To: Mani1 who wrote (3446)12/1/1999 3:42:00 PM
From: John J. Riley  Read Replies (1) | Respond to of 3645
 
Check this out. Click on specifications and I think you will have your answer.

jp.ibm.com



To: Mani1 who wrote (3446)12/4/1999 12:58:00 PM
From: Mad2  Read Replies (1) | Respond to of 3645
 
Here's part of Alan Ableson's column this weekend in Barron's. Nice mention of the case for NMGC. Should be good for a pop on Monday
Mad2

DECEMBER 6, 1999

Comes the Revolution

By Alan Abelson


Avner Mandelman is not your usual investment dude. He operates out of Toronto, is an engineer by training and a money maker by inclination. His professional vita includes stints running the research department of three Toronto brokerage firms. His specialty is technology. And at the start of this year, he launched a hedge fund (or, as he prefers to call it, performance fund), with a modest amount of money but a lot of smarts and it is up something over 50%. Avner, we should note, is not a big fan of leverage.
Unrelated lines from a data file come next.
Estimated by a model fitted to DFT

polar orthorhombic hafnium(IV) oxide (space group Pca21, No. 29), Sn-Cu pair (SnHf–CuHf) by estimated hybrid DFT (HSE06) -> pair binding energy (Cu_Hf (q = -1) + Sn_Hf (q = 0) → (Cu_Hf-Sn_Hf) (q = -1), positive if bound) 0.35 eV
hafnium zirconate (space group Pc, No. 7), La-C pair (LaZr–CHf), long-range-ordered alloy by surrogate hybrid DFT (HSE06) -> pair binding energy (C_Hf (q = +1) + La_Zr (q = -1) → (C_Hf-La_Zr) (q = 0), positive if bound) 1.12 eV
α-quartz silicon(IV) oxide, Li-Al pair (Li_i–Al_Si) by ML-hybrid DFT (HSE06) -> pair binding energy (p-type limit, EF = Ev, positive if bound) 0.09 eV
InGaZnO4 (space group P2/m), Cd on Ga's site next to Li on Zn's site, an ordered alloy by ML-predicted hybrid DFT (HSE06) -> pair binding energy (Cd_Ga (q = 0) + Li_Zn (q = +1) → (Cd_Ga-Li_Zn) (q = +1), positive if bound) 0.41 eV
2H-aluminium nitride, Si-Ga pair (SiAl–GaN) by surrogate hybrid DFT (HSE06) -> pair binding energy (Ga_N (q = -1) + Si_Al (q = +1) → (Ga_N-Si_Al) (q = 0), positive if bound) 1.45 eV
zircon (ZrSiO4), vacancy-As pair (VO–AsO) by surrogate hybrid DFT (HSE06) -> pair binding energy (As_O (q = -1) + V_O (q = -2) → (As_O-V_O) (q = -3), positive if bound) 0.46 eV
alpha-aluminum(III) oxide (space group R-3c, No. 167), Cr-Sn pair (Cr_i–Sn_Al) by estimated hybrid DFT (HSE06) -> pair binding energy (Sn_Al (q = -1) + Cr_i (q = -1) → (Sn_Al-Cr_i) (q = -2), positive if bound) 0.71 eV
wurtzite gallium mononitride, Sc-Ba pair (ScGa–BaGa) by estimated hybrid DFT (HSE06) -> pair binding energy (p-type limit, EF = Ev, positive if bound) 0.18 eV
ZB indium monophosphide, Cl-Mn pair (Cl_i–Mn_In) by ML-hybrid DFT (HSE06) -> pair binding energy (neutral pair from neutral constituents, positive if bound) 1.43 eV
zinc-blende cadmium(II) telluride, vacancy-Y pair (VCd–YCd) by surrogate hybrid DFT (HSE06) -> pair binding energy (Y_Cd (q = +1) + V_Cd (q = -2) → (Y_Cd-V_Cd) (q = -1), positive if bound) 0.68 eV
h-BN (space group P63/mmc), O on N's site next to interstitial Mn by ML-estimated hybrid DFT (HSE06) -> pair binding energy (EF = Ev + Eg/2, positive if bound) -0.59 eV
α-quartz germanium(IV) oxide (space group P3121, No. 152), Hf-Cu pair (HfGe–CuGe) by estimated hybrid DFT (HSE06) -> pair binding energy (Cu_Ge (q = -3) + Hf_Ge (q = 0) → (Cu_Ge-Hf_Ge) (q = -3), positive if bound) 0.36 eV
2H-WSe2 (space group P63/mmc), Ge on W's site next to interstitial F by ML-predicted hybrid DFT (HSE06) -> pair binding energy (Ge_W (q = -2) + F_i (q = -1) → (Ge_W-F_i) (q = -3), positive if bound) -0.76 eV
disilicon dinitride oxide (space group Cmc21, No. 36), Ga-F pair (GaN–FN) by surrogate hybrid DFT (HSE06) -> pair binding energy (F_N (q = 0) + Ga_N (q = 0) → (F_N-Ga_N) (q = 0), positive if bound) 1.37 eV
2H-tungsten(IV) sulfide (space group P63/mmc, No. 194), Sc-Na pair (ScW–NaW) by estimated hybrid DFT (HSE06) -> pair binding energy (n-type limit, EF = Ec, positive if bound) -1.61 eV
4H-carborundum (space group P63mc, No. 186), O-Cl pair (OC–ClC) by ML-estimated hybrid DFT (HSE06) -> pair binding energy (neutral pair from neutral constituents, positive if bound) 1.25 eV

The fund is called Giraffe Capital (just why, we've forgotten, but not because he likes to stick his neck out), and it invests in both Canadian and

U.S. equities. Its motto is "seeing what bulls and bears don't," which takes in a lot of territory, but also, come to think of it, kind of explains the Giraffe business.

Okay, enough intro. We asked Avner to give us an example or two of the beaten-up, beaten-down techs he loves. And, nothing if not obliging, he offered NeoMagic, a California outfit that, using its embedded DRAM technology, makes multimedia accelerators for notebook PCs and plans to do the same for digital cameras.

NeoMagic apparently could have used some old-style production magic, because, says Avner, it ran into snafus that prevented it from meeting demand. And earnings, natch, suffered the consequences. The good news is that the production snarls have been untangled, demand remains buoyant and the outlook for profits has brightened.

In the January 2000 fiscal year, it'll earn a penny or two shy of 70 cents a share, down from $1.19. Avner thinks next year profits could top 90 cents, possibly approach $1. NeoMagic spends $2 a share on R&D, has revenues per share of $11.50, versus a stock price of around $9. The corporate till includes $2 a share in cash.

He also likes Infinium Software, whose shares sell for around 5 1/2 . The company wound up last fiscal year, ended September, in the red. Which he blames on some bum management decisions, "loss of focus" (which may have something to do with those bum decisions) and product transition (the tech equivalent of the weather).

Avner reports that the old CEO, who owns 20% of the stock, has returned to the helm, closed down some losing product lines and is busily "Webizing" Infinium's chief product, which is software for financial management, materials management and business intelligence (which may or may not be an oxymoron). The company's expertise is in what Avner calls "the AS/400 operating system environment." Infinium has 1,800 customers around the globe and boasts a 90% retention rate.

Revenues work out to about $8.80 a share, and the balance sheet, Avner avers, is "ironclad," with over $3.50 a share in cash. In other words, he reckons, you're buying the stock, in effect, for $2 a share. Cash flow, incidentally, is 80 cents a share.

Avner thinks the company will be back in the black this new fiscal year. He sees Infinium's $1.60 a share investment in R&D paying off to the tune of $1 a share in earnings within two years. And he modestly expects at least a double in the stock.